What were the objectives of the setting of
this Akademi?
Sahitya Akademi was established (National
Academy of Letters to be called Sahitya Akademi) by Government of India
resolution No F-6-4/51G2(A) dated December 1952 "to set high literary
standards, to foster and co-ordinate literary activities in all the Indian
languages and to promote through them all the cultural unity of the country; to
promote good taste and healthy reading habits, to keep alive the intimate
dialogue among the various linguistic and literary zones and groups through
seminars, lectures, symposia, discussions, readings and performances, to
increase the pace of mutual translations through workshops and individual
assignments and to develop a serious literary culture through the publications
of journals, monographs, individual creative works of every genre, anthologies,
encyclopedias, dictionaries, bibliographies, who's who of writers and histories
of literature."
The Akademi boasts of publishing "one
book every thirty hours" and holding "at least thirty seminars every
year" at regional, national, and international levels, " along with
the workshops and literary gatherings-about two hundred in number per
year".
The Akademi recognises " Besides the
twenty-two languages enumerated in the Constitution of India", English and
Rajasthani as languages. Sahitya Akademi has constituted twenty-four language
Advisory Boards "to render advice for implementing literary programmes in
these 24 languages".
The Akademi gives prizes in twenty-four
languages recognised by it for original and translated works. It gives "

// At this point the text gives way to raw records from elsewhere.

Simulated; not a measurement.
{"formula": "CsI2", "space_group": "C2/m", "property": "effective masses", "method": {"name": "r²SCAN+rVV10 without spin–orbit coupling or phonons, as the bare bands' conductivity masses, averaged over each edge's carriers at 300 K", "program": "The DFT code and BoltzTraP2 26.3.1", "known_error": "In our tests against HSE06 with spin–orbit coupling, r²SCAN's mean masses were 8% off for the electrons of 12 semiconductors and 13% off for the holes of nine, which were mostly too light."}, "notes": ["A carrier's mass is the harmonic mean over directions.", "The distance to the next band is the least at one k-point, among the states within 0.1 eV of the edge.", "Spin–orbit coupling on its heavy atoms can change the masses markedly.", "Values are capped at 50 mₑ. A heavier mass is only rough, and the interpolation's noise can make it far too light.", "Coordinates of k are in the reciprocal axes of the conventional cell.", "The remaining notes are on the crystal's structure and ground state.", "The gap of a halide in r²SCAN+rVV10 is typically 25 to 35% too narrow, by our tests."], "structure": {"cell": {"a": 9.924, "b": 7.042, "c": 9.447, "beta": 90.44}, "sites": [["Cs", "4i", 0.2244, 0, 0.2346], ["I", "4i", 0.1512, 0, 0.8373], ["I", "4i", 0.3946, 0, 0.6056]], "relaxed_in": "r²SCAN+rVV10", "starting_structure": "a calculated one from the Alexandria database"}, "values": {"electron_mass_mₑ": 0.51, "electron_masses_by_direction_mₑ": {"along [10−1]": 0.17, "at 3° from [101]": 39, "along b": 48}, "electron_density_of_states_mass_mₑ": 4.6, "effective_density_of_conduction_states_at_300_K_per_cm3": 2.5e+20, "conduction_bottom_at": "zone-boundary point k = (0, 0, 0.5)", "distance_to_the_next_conduction_band_eV": 2.45, "hole_mass_mₑ": 0.39, "hole_masses_by_direction_mₑ": {"along [10−1]": 0.13, "along b": "over 50", "at 3° from [101]": "over 50"}, "hole_density_of_states_mass_mₑ": 5.4, "effective_density_of_valence_states_at_300_K_per_cm3": 3.2e+20, "valence_top_at": "near k = (0, 0.68, 0.5)", "distance_to_the_next_valence_band_eV": 0.39}, "ground_state": {"method": "r²SCAN+rVV10", "program": "dft", "energy_above_hull_meV_per_atom": 51, "magnetic_order": "none"}, "notes_on_the_results": {"notes": ["Holes, whose edge lies at a point near k = (0, 0.68, 0.5): 0.13 mₑ along [10−1], 54 along b and 63 at 3° from [101], with a harmonic mean of 0.39. Their density-of-states mass, with all bands and valleys, is 5.41 mₑ. At the edge's own wavevector, the next band lies 0.52 eV lower. Among the states within 0.1 eV of the edge, that vertical distance falls to about 0.39 eV."]}, "run_times": {"this_property": ["r²SCAN+rVV10 single point with band energies, 2 runs (6 atoms, 36 k-points): 15 s (bands at 2 k-points) and 25 s (bands at 53 k-points) on 4 vCPUs (Intel Xeon).", "r²SCAN+rVV10 single point with band energies, 5 runs (6 atoms, 36 k-points): from 11 s (bands at 267 k-points) to 33 s (bands at 320 k-points) on 16 vCPUs (Intel Xeon), summing to 96 s.", "BoltzTraP2, band interpolation and Boltzmann transport (6 atoms, 3 bands, 811 irreducible k-points): 27 s on 4 vCPUs (AMD EPYC).", "Together these used 30 vCPU-minutes."]}}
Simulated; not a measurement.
{"material": "amorphous Fe₅₂Co₃₄B₁₄", "nominal_atomic_percent": {"B": 14.0, "Co": 34.0, "Fe": 52.0}, "how_its_cells_were_made": "The learned potential PET-OMat-S 1.0 cooled 4 melts of about 100 atoms (starting temperature 2600 to 2800 K) at 71 to 77 K/ps, with its pressure corrected to DFT's, to 45% of their starting temperature, and then to 300 K in a few ps. VASP, in r²SCAN at one k-point, with collinear spin from a ferromagnetic start, then relaxed each glass's atoms and volume at 0 K. So fast a quench leaves more disorder than a real glass has, and the composition may really crystallise or unmix.", "cell": "Number 2 of 4. One cell's values scatter about the glass's.", "atoms_in_the_cell": {"B": 14, "Co": 34, "Fe": 52}, "structure": {"method": "A learned potential's quench, relaxed in r²SCAN by VASP.", "cubic_cell_side_angstrom": 10.233, "positions_angstrom": {"B": [[1.84, 1.98, 0.81], [7.46, 5.85, 1.72], [1.69, 9.31, 1.98], [9.83, 4.01, 9.54], [0.87, 4.28, 2.63], [6.14, 5.43, 0.54], [1.67, 1.85, 7.8], [4.01, 1.54, 3.19], [1.19, 8.08, 9.45], [4.91, 2.26, 9.32], [9.15, 7.67, 3.96], [6.02, 6.44, 4.65], [8.51, 1.67, 7.71], [9.03, 1.01, 0.83]], "Co": [[1.55, 4.28, 9.05], [0.53, 1.56, 9.5], [4.07, 2.75, 5.29], [2.31, 0.96, 5.98], [4.18, 3.77, 3.32], [2.88, 8.75, 0.11], [7.86, 6.13, 3.94], [6.51, 1.37, 8.39], [9.49, 7.43, 9.82], [7.41, 8.63, 3.2], [2.91, 2.16, 9.43], [8.51, 2.45, 9.6], [1.18, 9.03, 5.93], [4.22, 6.19, 3.79], [0.54, 0.71, 4.42], [9.94, 2.85, 3.65], [7.91, 7.63, 7.78], [6.46, 9.03, 8.96], [8.23, 4.87, 0.13], [7.92, 10.1, 6.91], [0.04, 0.75, 7.02], [3.41, 9.05, 6.32], [4.99, 8.46, 4.46], [0.34, 5.35, 0.87], [5.26, 7.18, 6.49], [1.04, 7.56, 1.28], [0.98, 2.75, 5.69], [3.53, 5.76, 7.74], [2.17, 5.93, 2.56], [8.43, 0.85, 3.05], [7.2, 7.14, 0.01], [1.08, 5.21, 6.62], [4.23, 5.31, 1.53], [6.33, 1.84, 6.11]], "Fe": [[5.35, 10.13, 2.72], [7.69, 3.65, 7.51], [6.42, 3.48, 9.87], [10.02, 8.73, 7.9], [5.32, 8.9, 0.78], [5.67, 9.62, 6.86], [7.74, 2.62, 1.74], [6.08, 2.08, 3.51], [2.38, 6.27, 10.03], [6.94, 0.09, 4.7], [4.08, 1.32, 7.39], [9.8, 7.03, 5.94], [2.39, 3.94, 1.16], [5.92, 7.04, 2.32], [0.39, 9.67, 0.2], [7.89, 9.24, 0.98], [8.87, 4.53, 2.6], [4.15, 4.34, 9.55], [8.98, 7.06, 1.9], [3.14, 0.48, 1.42], [4.72, 6.83, 10.16], [2.02, 9.94, 8.35], [10.22, 3.01, 1.12], [6.28, 4.42, 2.43], [2.1, 2.43, 3.14], [6.46, 1.01, 0.53], [4.53, 2.47, 1.24], [1.69, 7.24, 7.69], [2.17, 4.5, 4.57], [7.3, 5.74, 6.33], [3.48, 8.02, 2.34], [9.28, 5.67, 8.16], [4.07, 8.1, 8.34], [8.56, 0.06, 9.16], [9.26, 4.44, 5.52], [4.65, 5.03, 5.74], [0.2, 5.89, 3.86], [6.78, 3.91, 4.89], [5.31, 3.54, 7.5], [6.18, 5.77, 8.5], [7.31, 8.0, 5.48], [2.78, 3.53, 7.12], [4.57, 0.54, 5.01], [8.67, 1.89, 5.48], [10.06, 3.17, 7.63], [9.77, 9.2, 2.52], [4.49, 0.17, 9.38], [2.68, 10.05, 3.74], [2.63, 6.9, 5.38], [9.24, 9.46, 5.06], [1.14, 8.09, 3.78], [0.64, 0.94, 2.04]]}}, "density": {"method": "The volume that VASP's r²SCAN gave after the learned potential's quench.", "known_error": "Against 31 measured amorphous metals it was 3% high on average, and its root-mean-square error in a change was 9%.", "g_per_cm3": 7.84}}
imaginary wavenumber is from DFT's curvature along a direction that the optimiser's model gave, so its size is a lower limit. Bader's charges are left out where their basins were doubtful, and on a slab with covalent bonds between like atoms, where their signs can mislead. Löwdin's are on another scale, and are too positive by the electrons that their orbitals miss, as their mean shows. Atoms' moments are Hirshfeld's. A slab's gap and edges are those of the whole thin slab at its k-points, surface states and underside included, so they aren't the material's own. Those points omit Γ, so they can overstate even the slab's gap, and serve only to compare states. The dipole is the whole cell's, and is positive where its positive end is on top.", "in_order": [{"state": "the surface before the step", "is": "a minimum", "energy_eV": 0.0, "bonded_neighbours_Å": {"Si11": "Si23 2.38, Si27 2.39, Si12 2.45, Al145 2.47", "Al145": "Si11 2.47, Si15 2.48, Si27 2.78"}, "loewdin_charges_e": {"Si11": 0.03, "Al145": 0.34, "mean of all atoms": 0.04}, "moments_muB": {"cell": 1.0, "Si16": 0.54}, "gap_eV": {"r²SCAN+rVV10": 0.34, "HSE06-D3(BJ)": 0.67}, "band_edges_from_the_vacuum_eV": {"r²SCAN+rVV10": {"highest_filled": -5.01, "lowest_empty": -4.66}, "HSE06-D3(BJ)": {"highest_filled": -5.11, "lowest_empty": -4.45}}, "dipole_e_Å": -0.12}, {"state": "the path's start", "is": "a minimum", "energy_eV": 0.0}, {"state": "saddle 1", "is": "a saddle", "energy_eV": 0.07, "imaginary_wavenumber_per_cm": 70, "bonded_neighbours_Å": {"Si11": "Si23 2.35, Si27 2.35, Si12 2.48, Al145 2.41", "Al145": "Si11 2.41, Si15 2.53, Si12 2.94, Si27 2.95"}, "loewdin_charges_e": {"Si11": 0.0, "Al145": 0.31, "mean of all atoms": 0.04}, "moments_muB": {"cell": 1.0, "Si16": 0.53, "Si3": 0.43, "Si4": -0.4}, "gap_eV": {"r²SCAN+rVV10": 0.4, "HSE06-D3(BJ)": 0.73}, "dipole_e_Å": -0.08, "other_bonds_since_the_reactants": "Si12–Al145 formed"}, {"state": "intermediate 1", "is": "a minimum", "energy_eV": 0.06, "other_bonds_since_the_reactants": "Si12–Al145 formed"}, {"state": "intermediate 2", "is": "a minimum", "energy_eV": 0.88, "other_bonds_since_the_reactants": "Si12–Al145 formed, and Si11–Si12 parted"}, {"state": "saddle 2", "is": "a saddle", "energy_eV": 0.93, "imaginary_wavenumber_per_cm": 84, "bonded_neighbours_Å": {"Si11": "Al145 2.36, Si23 2.39, Si27 2.42", "Al145": "Si11 2.36, Si12 2.44, Si27 2.80"}, "loewdin_charges_e": {"Si11": -0.13, "Al145": 0.37, "mean of all atoms": 0.04}, "moments_muB": {"cell": -1.0, "Si3": 0.45, "Si4": -0.44, "Si7": -0.44, "Si8": 0.4}, "gap_eV": {"r²SCAN+rVV10": 0.37, "HSE06-D3(BJ)": 0.61}, "dipole_e_Å": -0.14, "other_bonds_since_the_reactants": "Si12–Al145 formed, and Si11–Si12 and Si15–Al145 parted"}, {"state": "intermediate 3", "is": "a minimum", "energy_eV": 0.6, "other_bonds_since_the_reactants": "Si12–Al145 and Si24–Al145 formed, and Si11–Si12 and Si15–Al145 parted"}, {"state": "saddle 3", "is": "a saddle", "energy_eV": 1.15, "imaginary_wavenumber_per_cm": 140, "bonded_neighbours_Å": {"Si11": "Si23 2.35, Al145 2.35", "Al145": "Si11 2.35, Si12 2.42, Si27 2.62, Si23 2.92"}, "loewdin_charges_e": {"Si11": -0.01, "Al145": 0.26, "mean of all atoms": 0.04}, "moments_muB": {"cell": 1.0, "Si3": 0.46, "Si4": -0.43, "Si16": 0.38}, "gap_eV": {"r²SCAN+rVV10": 0.34, "HSE06-D3(BJ)": 0.63}, "dipole_e_Å": -0.24, "other_bonds_since_the_reactants": "Si12–Al145 and Si23–Al145 formed, and Si11–Si12, Si11–Si27 and Si15–Al145 parted"}, {"state": "the path's end", "is": "a minimum", "energy_eV": 0.27, "bonded_neighbours_Å": {"Si11": "Si7 2.35, Si23 2.40, Al145 2.44", "Al145": "Si11 2.44, Si12 2.47, Si27 2.50, Si23 2.56"}, "loewdin_charges_e": {"Si11": -0.09, "Al145": 0.14, "mean of all atoms": 0.04}, "moments_muB": {"cell": 1.0, "Si8": 0.52, "Si3": 0.44, "Si4": -0.4}, "gap_eV": {"r²SCAN+rVV10": 0.38, "HSE06-D3(BJ)": 0.72}, "dipole_e_Å": -0.21, "other_bonds_since_the_reactants": "Si7–Si11, Si12–Al145 and Si23–Al145 formed, and Si11–Si12, Si11–Si27 and Si15–Al145 parted"}]}, "structures": {"about": "Positions in Å of the reacting groups and the atoms that hold them, with the vacuum along +z. The minima and saddles are r²SCAN+rVV10's.", "the path's start": "Si7 8.46 3.92 15.09; Si11 8.71 7.83 14.72; Si12 11.11 7.86 15.21; Si15 8.58 11.62 14.80; Si23 7.92 5.80 13.74; Si27 7.97 9.73 13.48; Al145 8.11 9.67 16.24", "saddle 1": "Si7 8.44 3.89 15.08; Si11 8.52 7.77 14.67; Si12 10.95 7.98 15.14; Si15 8.66 11.55 14.86; Si23 7.88 5.74 13.70; Si27 7.94 9.73 13.51; Al145 8.73 9.49 16.34", "saddle 2": "Si7 8.56 3.97 14.75; Si11 7.26 7.85 15.11; Si12 11.71 7.88 15.20; Si15 8.53 11.53 14.98; Si23 7.85 5.98 13.75; Si27 7.85 9.68 13.64; Al145 9.43 8.58 15.67", "saddle 3": "Si7 8.39 3.96 15.07; Si11 7.15 6.97 15.58; Si12 11.72 7.87 15.29; Si15 8.70 11.61 14.41; Si23 7.82 5.79 13.65; Si27 7.87 9.54 13.82; Al145 9.31 7.81 15.16", "the path's end": "Si7 8.58 4.00 14.96; Si11 7.28 5.70 15.92; Si12 10.94 7.79 14.52; Si15 8.81 11.65 14.42; Si23 7.76 5.75 13.56; Si27 7.83 9.62 13.83; Al145 8.56 7.61 15.12"}, "notes_on_the_results": {"doubts": ["In at least one state a bare dimer is flat, with opposed spins, where the clean face's are buckled. On Si, that put the energy 0.03 to 0.2 eV higher for each such dimer, depending on the method.", "Intermediate 2 lies 0.82 eV above intermediate 1. No path up to it was converged, so a higher saddle may lie there.", "The program warned of the lowest product in HSE06-D3(BJ) (dispersion reference change).", "The program warned of the electronic state or energy of saddle 2 (changed order).", "The program warned of the electronic state or energy of intermediate 3 (changed order)."]}, "run_times": ["relaxations with the learned potential PET-MAD and D3(BJ), 5 runs (145 atoms): 58 to 314 s each on 8 vCPUs (AMD EPYC, Intel Xeon).", "r²SCAN+rVV10 relaxation in our DFT code, with the learned potential PET-MAD choosing the steps, 7 runs (145 atoms): 314 to 1,010 s each on 16 vCPUs (AMD EPYC, Intel Xeon).", "r²SCAN+rVV10 single point in our DFT code, with a search for lower electronic states, 15 runs (145 atoms): 143 to 1,564 s each on 16 vCPUs (AMD EPYC, Intel Xeon).", "search for the step's paths with the learned potential PET-MAD and D3(BJ) (145 atoms): 5,379 s on 16 vCPUs (AMD EPYC).", "r²SCAN+rVV10 search for saddles and their ends in our DFT code, with the learned potential PET-MAD choosing the steps (145 atoms): 12,877 s on 16 vCPUs (AMD EPYC).", "rev-vdW-DF2 single point in our DFT code, with a search for lower electronic states, 2 runs (145 atoms): 131 to 142 s each on 16 vCPUs (AMD EPYC).", "RPBE single point in our DFT code, with a search for lower electronic states, 2 runs (145 atoms): 102 to 172 s each on 16 vCPUs (AMD EPYC, Intel Xeon).", "HSE06-D3(BJ) single point in our DFT code, with a search for lower electronic states, 2 runs (145 atoms): 27 s each on one H200.", "rev-vdW-DF2 single points on 4 structures in our DFT code, with a search for lower electronic states (145 atoms): 1,171 s on 16 vCPUs (AMD EPYC).", "RPBE single points on 4 structures in our DFT code, with a search for lower electronic states (145 atoms): 926 s on 16 vCPUs (Intel Xeon).", "HSE06-D3(BJ) single points on 4 structures in our DFT code, with a search for lower electronic states (145 atoms): 81 s on one H200.", "r²SCAN+rVV10 force constants by finite differences in our DFT code, 5 runs (145 atoms): 1,020 to 1,603 s each on 16 vCPUs (AMD EPYC)."]}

special awards called Bhasha Samman to a significant contribution to the
languages not formally recognized by the Akademi as also for contribution to
classical and medieval literature"; "It has also a system of electing
eminent writers as Fellows and Honorary Fellows and has also established a
fellowship in the names of Dr Anand Coomaraswamy and Premchand".
FESTIVAL OF LETTERS (SHAME)!!!!
In February every year, Sahitya Akademi
"holds a week-long Festival of Letters; It begins with the ceremony to
present the Akademi's Annual Awards for creative writing".
In February every year, there is a need to
examine whether Sahitya Akademi is fulfilling its objective and whether Sahitya
Akademi is aware of the rich cultural and linguistic variety prevalent in
India.
On scrutiny it is revealed that Sahitya
Akademi believes in "forced standardisation of culture through a
bulldozing of levels and attitudes" and it is not "conscious of the
deep inner cultural, spiritual, historical and experiential links that unify
India's diverse manifestations of literature".
The Akademi boasts of publishing "one
book every thirty hours" and holding "at least thirty seminars every
year" at regional, national, and international levels, "along with
the workshops and literary gatherings-about two hundred in number per
year". If we see the data in respect of Maithili it comes out that every
year around twelve books should have been published in Maithili and the
Maithili writers might have attended thirty seminars every year at regional, national,
and international levels and might have participated in eight literary
gatherings every year. The number of Maithili books published by the Akademi is
pathetically low, and when we see the assignments, through which these books
get artificially prepared (be it translation, anthology or monograph), then the
people getting these assignments are often related to the members of the
advisory board (as the answer to RTI application by Sh. Vinit Utpal brings
forth). The quality suffers, and as a result, there is no readership.
How this Akademi failed? And why this Akademi
failed? And what action should be taken against Akademi for its intentional
failure?
Firstly, Akademi is not the name of a man or
woman. Akademi or its member of the Advisory Board consists of persons, and if
the group of persons is failing the Akademi, that language itself is to blame!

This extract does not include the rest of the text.